A handout to my father was actually an insult to him if he thought you were implying he couldn’t do it himself. At the same time he believed it was good to live in a country that could have broad social safety nets to catch those who might not be able to make it without assistance.

How does all this tie into Roger Williams? I think a great deal. Roger Williams believed in true religious liberty, freedom & property rights for not only himself but others. regardless of race or creed. He believed if you got these right everything else followed. In our house growing up it wasn’t Washington, Jefferson or even Lincoln that was talked about, it was Roger Williams.

He believed that native Americans had freedom for their religion and ownership rights of their land and should be compensated for it. Their rights were just as inalienable for them as for the new residents of Rhode Island.

Roger Williams while extremely religious believed in the separation of church and state as not only a protection of civil liberties but religious ones as well. We forget that the whole burning at the stake and hanging for religious heresy was still very real.

For Williams the whole separation of church and state was a real life or death principle. It literally meant that one’s life was safe from being taken because you were a Protestant instead of Catholic, Jewish instead of Muslim. Or Catholic instead of Church of England.

My father put these principles into practice in a very real way in my childhood. He happily taught in the public school system and believed it was his calling or even his mission. I however was sent to parochial schools as he believed it was a better education for me.

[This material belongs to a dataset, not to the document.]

Computed values

We ran PET-MAD-S 1.6 (machine-learned potential) on the (100) face of tetragonal LaIr2In2 in I4/mmm (film thickness 8.6 Å) and found that its surface energy is 1.2 J/m². We ran r²SCAN on orthorhombic Ti6V6Cr2Cu in Fmmm (remark: doubtful) and found that its mean distance from Cr to its 8 nearest neighbours is 2.694 Å. We ran r²SCAN on Mg3HfZr2N6 in C2/m and found that its mean distance from Hf to its 6 nearest neighbours is 2.199 Å and its mean distance from Zr to its 6 nearest neighbours is 2.220 Å. We ran LDA on rhombohedral Al4C3 in R-3m and found that its calculated widest gap near the Fermi level is 1.333 eV and its calculated gap between filled and empty levels is 1.333 eV. Experiment gives it a band gap of 2.3 eV (single crystal, optical absorption). We ran r2SCAN+D4 on In replacing Zn (site 1 of 2) in rhombohedral AgZn2Ga in R3m (5.56% In-doped) and found that its density of states within about 0.4 eV of the Fermi level is 0.263 states/eV per atom. We ran vdW-DF on the (11-20) face of trigonal TiTaW in P3m1 (film thickness 4.5 Å) and found that its work function is 4.1 eV. We ran vdW-DF2 on cubic RbKNaCuF6 in F-43m and found that its transverse speed of sound in a polycrystal is 2.732 km/s and its elastic Debye temperature is 365.4 K. When a (101)-oriented film of TiAg (≈14 Å thick, Ag → Cu substitution at the outermost Ag sites) is calculated with r²SCAN, the work function is 4.2 eV. We ran optB88-vdW on tetragonal Hf2TiSi2 in P4/mbm and found that its volume is 17 Å³ per atom. We ran r²SCAN on orthorhombic NbTa5W3 in Imm2 and found that its density is 16.54 g/cm³, its mean distance to the nearest neighbour is 2.785 Å, its lattice constant a is 3.244 Å, its lattice constant b is 9.747 Å, its lattice constant c is 9.839 Å and its mean distance from W to its 8 nearest neighbours is 2.787 Å. When the (100) face of tetragonal RhGaO4 in I41md (film thickness 9.5 Å) is calculated with HISS (remark: doubtful: it includes the strain energy of another functional's geometry), the surface energy is 1.4 J/m². We ran r²SCAN on Cu4CdHgSn2Te8 in Amm2 and found that its energy of mixing from Cu2CdSnTe4 and Cu2HgSnTe4 in the I-42m structure is 0.016 meV/atom. When a neutral Ba self-interstitial in monoclinic BaScAsO5 in C2/c (32 atoms per supercell) is calculated with HSE, the calculated widest gap near the Fermi level is 3.939 eV and the calculated gap between filled and empty levels is 3.939 eV. We ran PET-OMat-S (machine-learned potential) on monoclinic TiPtCo2 in P21/m and found that its shear modulus (Hill average) is 76.04 GPa, its Young's modulus (Hill average) is 200.1 GPa, its highest zone-centre vibration of the computed cell is 244.4 cm⁻¹, its Poisson's ratio (Hill average) is 0.316, its longitudinal speed of sound in a polycrystal is 4.961 km/s and its transverse speed of sound in a polycrystal is 2.574 km/s. When the (001) surface of AuBiTe in P213 (3.4 Å film) is calculated with HSE12s, the calculated smallest direct gap is 1.234 eV. When Zn replacing In (site 6 of 7) in tetragonal Ti5In11 in P4mm (1 out of 22) is calculated with PET-OMat-S (machine-learned potential), the substitution energy is -0.1 eV. When the (100) face of tetragonal LaSnO in P4/nmm (film thickness 6.1 Å) is calculated with HSE, the density of states within about 0.2 eV of the Fermi level is 0.127 states/eV per atom. When orthorhombic SrCu2O3 in Pmmn is calculated with r²SCAN, the density of states within about 0.4 eV of the Fermi level is 0.294 states/eV per atom. When rhombohedral Sr2SbBr in R-3m is calculated with GGA-PBEsol (remark: doubtful), the electron effective mass is 0.22 electron masses. When a neutral vacant N site (next to 6 V) in trigonal HfVGaN in P-3m1 (32 atoms per supercell) is calculated with r²SCAN, the density of states within about 0.4 eV of the Fermi level is 0.484 states/eV per atom. We ran r²SCAN on a neutral O interstitial in Hf2GeSiO8 in Cmmm (24-atom cell) and found that its largest shift of a host atom is 0.616 Å. When the (11-20) face of trigonal Ru3CuAl2 in P-3m1 (film thickness 6.3 Å) is calculated with r²SCAN, the work function is 4.7 eV. We ran r²SCAN on rhombohedral La8Ge3AsTe4 in R-3m and found that its lattice constant a is 8.984 Å and its lattice constant c is 22.48 Å. When the (10-10) face of rhombohedral Y4Zn3Al in R-3m (film thickness 5.8 Å) is calculated with HSE (remark: doubtful: it includes the strain energy of another functional's geometry), the surface energy is 1.3 J/m².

We were not wealthy so it was a sacrifice for my parents to pay my tuition. Even so my father was against vouchers or any government funding of private schools. It certainly would have made his life easier but felt that if a private school accepted public funding the government had the right and the obligation to make sure the tax payer funds were spent in a publicly acceptable manner.

In my father’s and Roger William’s opinion freedom, religious freedom and property rights made good societies and communities. They were inexorably related but for the safety of each, not linked. This also ties into Ben Franklin’s beliefs on religion and government. He believed all religions should be promoted and their practice encouraged as it made better citizens.

Roger Williams did not believe might makes right. Freedom for me but not for thee, etc. For him to enjoy his freedom he knew you had to have your freedom as well. Roger William’s writings influenced John Locke who was cited by several of our founding fathers as an intellectual underpinning for our government.

My father loved Roger Williams because he had the intellectual basics right. For dad if you got the basics right you didn’t need worry about much else.

Roger Williams, Ben Franklin & my Father believed that liberty means liberty. You and I should have beliefs, thoughts and opinions that we hold dear that at the same time have no place as public policy.

Life, Liberty and the Pursuit of Happiness is unique for all of us…as it should be.